My journey to teaching writing in a corporate setting continues: For the next month or so I’ll be blogging occasionally about issues related to designing and teaching courses online.
Most of the online training I’ve had so far has been very passive – clicking through screens full of text for hours on end (okay, maybe half-hours, but it sure seemed like hours) and answering the occasional multiple-choice question. In that kind of asynchronous web-based training, the “teacher” remains invisible – the Great & Powerful Oz behind a curtain of html. Web-based training was not a particularly rewarding experience for me as a student; I’m not a passive person. And it’s hard for me to imagine that it’s rewarding for the instructor/designer/creator (or if we’re sticking with the Oz metaphor, the Wizard).
One of the things I enjoy most about training is collecting feedback from the students. Since all of the training I’ve done so far has been real-time, real-world-based, that feedback has come from seeing the light dawn on a student’s face or hearing well-reasoned answers to my questions. So far, no applause. But I’m still hopeful. But Oz, our web-based trainer, will never get to experience those things.

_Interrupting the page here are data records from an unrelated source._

DFT results

hexagonal zirconium diboride in #191, H bound to the Zr vacancy, H coordinated by 1 B | DFT (r2SCAN) (remark: not checked against measurements) | binding energy of interstitial H to the vacancy (positive if they attract, without zero-point energy): 1.17 eV | binding energy of interstitial H to the vacancy (positive if they attract, with zero-point energy): 1.21 eV
hexagonal tantalum nitride in #189, H bound to the N vacancy, H with 5 Ta and 2 N neighbors | RPBE on rescaled r2SCAN geometries (remark: not checked against measurements) | binding energy of interstitial H to the vacancy (positive if they attract, without zero-point energy): 0.73 eV | binding energy of interstitial H to the vacancy (positive if they attract, with zero-point energy from r2SCAN): 0.79 eV
trigonal diniobium nitride in #162, H bound to the N vacancy, energetically most favorable N site, H adjacent to 6 Nb | RPBE on rescaled r2SCAN geometries (remark: not checked against measurements) | binding energy of interstitial H to the vacancy (positive if they attract, without zero-point energy): 0.57 eV | binding energy of interstitial H to the vacancy (positive if they attract, with zero-point energy from r2SCAN): 0.56 eV
Zr in P63/mmc, H trapped at a vacancy, H next to 3 Zr | DFT (r2SCAN) | binding energy of interstitial H to the vacancy (positive if they attract, without zero-point energy): 0.28 eV | binding energy of interstitial H to the vacancy (positive if they attract, with zero-point energy): 0.31 eV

DFT results

## rhombohedral Nb3MoS7Se (space group R3m), neutral S monovacancy (V(S)) (site 1 of 7), calculated in a cell of 36 atoms
DFT-LDA results
N(E) within ~0.4 eV of EF: 0.637 states/eV per atom

## orthorhombic Ir2NiCu2Al5 (space group Amm2), Si at the Al position (Si(Al)) (next to 6 Al, 6 Cu and 2 Ni), on 1 of 20 sublattice sites
TM results
N(E) within ~0.4 eV of EF: 0.303 states/eV per atom

## monoclinic CaIrO4 (space group P21/c)
r2SCAN meta-GGA results
lattice constant a: 5.401 Å
unit-cell parameter b: 5.144 Å
unit cell dimension c: 5.119 Å

## tetragonal Hf2Co2In(100) surface (space group P4/mbm), 3.5 Å thin film
HSE06 hybrid DFT results
remark: doubtful: it includes the strain energy of another functional's geometry
surface energy γ: 1.92 J/m^2

## cubic Laves phase LaAl2, neutral interstitial N (N(i)), calculated in a cell of 24 atoms
optB88-vdW results
N(E) within ~0.4 eV of EF: 0.583 states/eV per atom

## SrLa2ZrO6 (space group R3)
DFT (PBEsol) results
ΔEf: -3.40 eV atom⁻¹

## Mg2NiS2O2 (space group Cmmm)
TPSS results
remark: doubtful: it includes the strain energy of another functional's geometry
ΔE_mix vs. Cmmm Mg2NiO4 and Cmmm Mg2NiS4: 167.0 meV per atom

## phenacite-type Zn2GeO4, Bi at the Ge position (Bi(Ge)), on 1 of 6 sublattice sites
DFT (PBEsol) results
net spin magnetic moment per cell: 0.926 μB
maximum local spin moment: 0.189 μB

## tetragonal CaMg5Sc4 (space group P4/mmm)
DFT-LDA results
N(E) within ~0.4 eV of EF: 1.113 states/eV per atom

## monoclinic ordered BaMgAgAl0.5Ga0.5 (space group Pm)
PET-OMAD-S (machine-learned potential) results
V/N: 28.1 A^3/atom

## tetragonal ordered Hf0.5Zr0.5In0.5Al0.5 (space group P4mm)
r2SCAN+rVV10 results
N(E) within ~0.4 eV of EF: 0.619 states/eV per atom

## L12 AuCu3, Pt at the Cu position (Pt(Cu)), on 1 of 24 sublattice sites
DFT (PBEsol) results
N(E) within ~0.4 eV of EF: 0.298 states/eV per atom

## trigonal La3Pd2NiSn3 (space group P31m), Sb at the Sn position (Sb(Sn)), on 1 of 9 sublattice sites
HISS results
N(E) within ~0.4 eV of EF: 0.317 states/eV per atom

## tetragonal TiAgAl2 (space group I-4m2), neutral Ti monovacancy (V(Ti)), calculated in a cell of 36 atoms
DFT (PBEsol) results
N(E) within ~0.4 eV of EF: 0.784 states/eV per atom

## rhombohedral TiTaNb2C3 (space group R3m), neutral Ta-on-Ti antisite defect (Ta(Ti)), 28-atom supercell, referenced to the pure elements
r2SCAN+D3(BJ) results
ΔEf: 0.37 eV

## monoclinic ordered In0.6Al0.4P (space group C2/m), Si at the Al position (Si(Al)), on 1 of 6 sublattice sites
vdW-DF2 results
remark: doubtful: it includes the strain energy of another functional's geometry
ΔE_sub: 0.03 eV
- SnSi5C6 [P3m1, trigonal]: ωB97X calculated band gap 6.5 eV
- ZrCu2Ga [Fm-3m]: HISS+SOC calculated band gap 0.0 eV
- ordered In0.25Al0.75P0.5Sb0.5 [Cm, monoclinic]: GGA-PBEsol calculated band gap 0.7 eV
- SnB2TiO6 [R-3]: HISS calculated band gap 3.9 eV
LDA predicts that V3Mo3Ni2 [R32, rhombohedral] (remark: doubtful: it includes the strain energy of another functional's geometry) has a ΔE_mix vs. Pm-3n V3Ni and Pm-3n Mo3Ni of -9.102 meV per atom.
DFT results

tetragonal NiBSb2 (space group No. 115) by r²SCAN+rVV10 -> ΔEf -0.05 eV per atom
rhombohedral CaMgSe2 (space group No. 166) by r²SCAN+rVV10 -> ΔEf -1.89 eV per atom
hexagonal Sr2GeO3 (space group No. 173) by r²SCAN -> ΔEf -2.46 eV per atom
tetragonal Mn3TiN3 (space group No. 129) by r²SCAN -> ΔEf -0.97 eV per atom
monoclinic La3MoO6 (space group No. 12) by r²SCAN -> ΔEf -3.23 eV per atom
Zn3Bi (space group P-3) by r²SCAN+rVV10 -> ΔEf 0.08 eV per atom
monoclinic SrLa3SbSe4 (space group No. 15) by r²SCAN -> ΔEf -2.06 eV per atom
trigonal Sc2CF2 (space group No. 164) by r²SCAN+rVV10 -> ΔEf -2.74 eV per atom
triclinic Co3In3P4 (space group No. 1) by r²SCAN+rVV10 -> ΔEf -0.33 eV per atom
Ga3S4 (space group Pnnm) by r²SCAN+rVV10 -> ΔEf -0.79 eV per atom
FePd3Sb2 (space group P-6m2) by r²SCAN -> ΔEf -0.17 eV per atom
monoclinic MgTa2O5 (space group No. 12) by r²SCAN -> ΔEf -2.77 eV per atom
Computed values

| crystal | system | functional | remark | result |
|---|---|---|---|---|
| amorphous form of InGaZnO<sub>4</sub> | Zn atom (bonded to 5 O; 3.44 Å from the defect) at an O vacancy (charge 0; the missing O was bonded to 2 In and 1 Zn; nearest metals In at 1.8 Å, In at 1.8 Å, Zn at 2.9 Å, Zn at 3.4 Å and Ga at 3.6 Å) | r²SCAN | such values missed their lab check; a learned potential made the glass | zinc-67 quadrupolar coupling C_Q 34.3 MHz; asymmetry η<sub>Q</sub> of the quadrupole coupling tensor 0.73 |
| amorphous oxide of Ga and Zn in the atomic ratio 1:1 | Zn atom (neighbours O at 1.95, 1.96 and 2.15 Å; H at 1.64 Å; nearest metal Ga at 2.81 Å; 1.64 Å from the defect) at an O vacancy holding one H (charge -1; as H on metal; the missing O was bonded to 2 Ga and 2 Zn; nearest metals Ga at 1.5 Å, Ga at 1.6 Å, Zn at 1.9 Å, Zn at 2.4 Å and Zn at 2.9 Å) | HSE06 on r2SCAN geometries | such values missed their lab check; a learned potential made the glass; metals trap two of the electrons, and in HSE06 such forms are almost never as stable as charge +1 | zinc-67 quadrupolar coupling C_Q 22.4 MHz; asymmetry η<sub>Q</sub> of the quadrupole coupling tensor 0.12 |
| amorphous indium gallium zinc oxide with an atomic ratio of In:Ga:Zn = 5:1:6 | Zn atom (bonded to 4 O; 2.76 Å from the defect) at an O vacancy holding one H (charge +1; as H on metal; the missing O was bonded to 2 In and 2 Zn; nearest metals Zn at 2.0 Å, In at 2.3 Å, Zn at 2.4 Å, In at 2.5 Å and Zn at 2.9 Å) | LAK on r2SCAN geometries | such values missed their lab check; a learned potential made the glass | zinc-67 quadrupolar coupling C_Q 27.0 MHz |
| amorphous indium gallium zinc oxide with an atomic ratio of In:Ga:Zn = 1:1:4 | Zn atom (bonded to 4 O at 1.98 to 2.05 Å), defect-free, quenched sample 4 | r²SCAN | such values missed their lab check; a learned potential made the glass | zinc-67 quadrupolar coupling C_Q 19.2 MHz; asymmetry η<sub>Q</sub> of the quadrupole coupling tensor 0.53 |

Simulation summary

With r2SCAN+U, we obtain for Sc2GaTiO6 (space group #163) a formation energy from the elements of -3.3 eV per atom. With r2SCAN meta-GGA, we obtain for Mn2CoSi3 (space group #143) a total magnetic moment per atom of 0.7 μB per atom. With r2SCAN meta-GGA, we obtain for Ag11Mg11Fe3AlO3F39 (space group #146) a total magnetic moment per atom of 0.0 μB per atom. Calculations on TiTaMn2 (space group #225) with r2SCAN meta-GGA yield a modulus of rigidity of 85 GPa and an elastic modulus of 224 GPa.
The (110) surface plane of Ca3LaGe2 in Pmc2_1, No. 26 (12.7 Å film) was studied in vdW-DF2, where its work function equals 2.8 eV.

The (11-20) surface plane of NiSnBi in R-3m, No. 166 (6.4 Å film) was studied in DFT-PBEsol, where its work function equals 4.5 eV.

Compound & Space group & Case & Method & Remark & Result \\
\hline
KGeF₃ & - & slab cut parallel to the (100) plane, about 14 Å thick (on the ordered crystal's own axes) & r2SCAN meta-GGA & - & calculated direct band gap 3.991 eV \\
ordered Mg₀.₅Cd₀.₂₅Zn₀.₂₅S & I4̄2m & Ga incorporated on the Cd sublattice, 1 in 4 & HSE06 hybrid DFT & doubtful: it includes the strain energy of another functional's geometry & substitution energy 1.46 eV \\
ordered Cd₀.₇₅Zn₀.₂₅S & P3m1 & neutral vacancy on the S sublattice (site 2 of 8), 48-atom cell & WC & - & calculated largest E_g near the Fermi energy 1.374 eV; calculated energy separation between the highest filled and lowest empty states 1.374 eV \\
intermetallic Mg₃Pt₁₂Ag & P4/mmm & - & r2SCAN+SOC & - & density of states within about 0.4 eV of the Fermi energy 0.757 states/eV per atom \\
calcium rhodium gallium germanide Ca₃RhGa₃Ge₂ & P6̄2m & (101̄0) surface plane, 5.9 Å film & HSE06 hybrid DFT & - & electron work function 3.45 eV \\
calcium lanthanum iron oxide Ca₂LaFeO₆ & R3̄ & neutral Ca antisite on the La site, 40-atom cell & DFT (PBEsol) & not the ground state & total spin magnetic moment of the cell 13 μ_B; maximum spin magnetic moment on a single atom 2.302 μ_B \\
chalcopyrite CuGaSe2 & I-42d & - & DFT-LDA & - & calculated energy separation between the highest filled and lowest empty states 0.000 eV \\
LiFeSn2O6 & C2/c & - & HSE06 hybrid DFT & not the ground state & calculated band gap E_g 3.40 eV \\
Computed values

Crystal; Space group; Functional; Remark; Result; measured
CdHg4Te5; I-4m2; DFT-HSE06; -; "calculated least direct gap 0.23 eV; calculated band gap with spin-orbit coupling 0.00 eV"; Hg0.8Cd0.2Te (alloy, F-43m): band gap 0.16 eV (298 K, optical absorption)
anti-K2NiF4-type Ca4Sb2O; -; DFT-HSE06; -; "calculated least direct gap 1.86 eV; calculated band gap with spin-orbit coupling 1.37 eV; density 3.89 g/cm³; energy above competing phases -66 meV/atom"; -
VGaF6; R-3; HSEsol; -; "calculated least direct gap 3.59 eV; calculated band gap with spin-orbit coupling 3.53 eV; density 3.99 g/cm³"; -
TiZr2O6; Pbcn; DFT-HSE06; -; calculated least direct gap 5.22 eV; -
Sr4PI5; C2/m; DFT-HSE06; -; "calculated least direct gap 2.79 eV; calculated band gap with spin-orbit coupling 2.74 eV"; -
CsCl-type TlI; Pm-3m; DFT-HSE06; -; "calculated least direct gap 2.57 eV; calculated band gap with spin-orbit coupling 1.27 eV"; TlI (Cmcm): band gap 2.8 eV, band gap 2.79 eV
DySeF; Pnma; HSE06+D3; 4f levels left out; "calculated least direct gap 4.20 eV; calculated band gap with spin-orbit coupling 3.70 eV"; -
perovskite InBiO3; Pna21; DFT-HSE06; -; "calculated least direct gap 4.37 eV; calculated band gap with spin-orbit coupling 3.83 eV; density 8.71 g/cm³; energy above competing phases 44 meV/atom"; -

Synchronous instructor-led online training offers slightly more feedback for instructors: they can see and hear the students and interact with them in something close to real-time (though the magic of technology can’t eliminate the awkward pauses of dead air in between speakers). In instructor-led online training, instructors function in much the same way they do in classrooms: as facilitator, expert, authority, resource, coach. Additionally, they are able to personalize instruction to clarify confusions or suggest additional resources. And students are able to ask questions and enrich the “classroom” discussion with their own thoughts and insights. These things are not possible with an asynchronous, web-based program.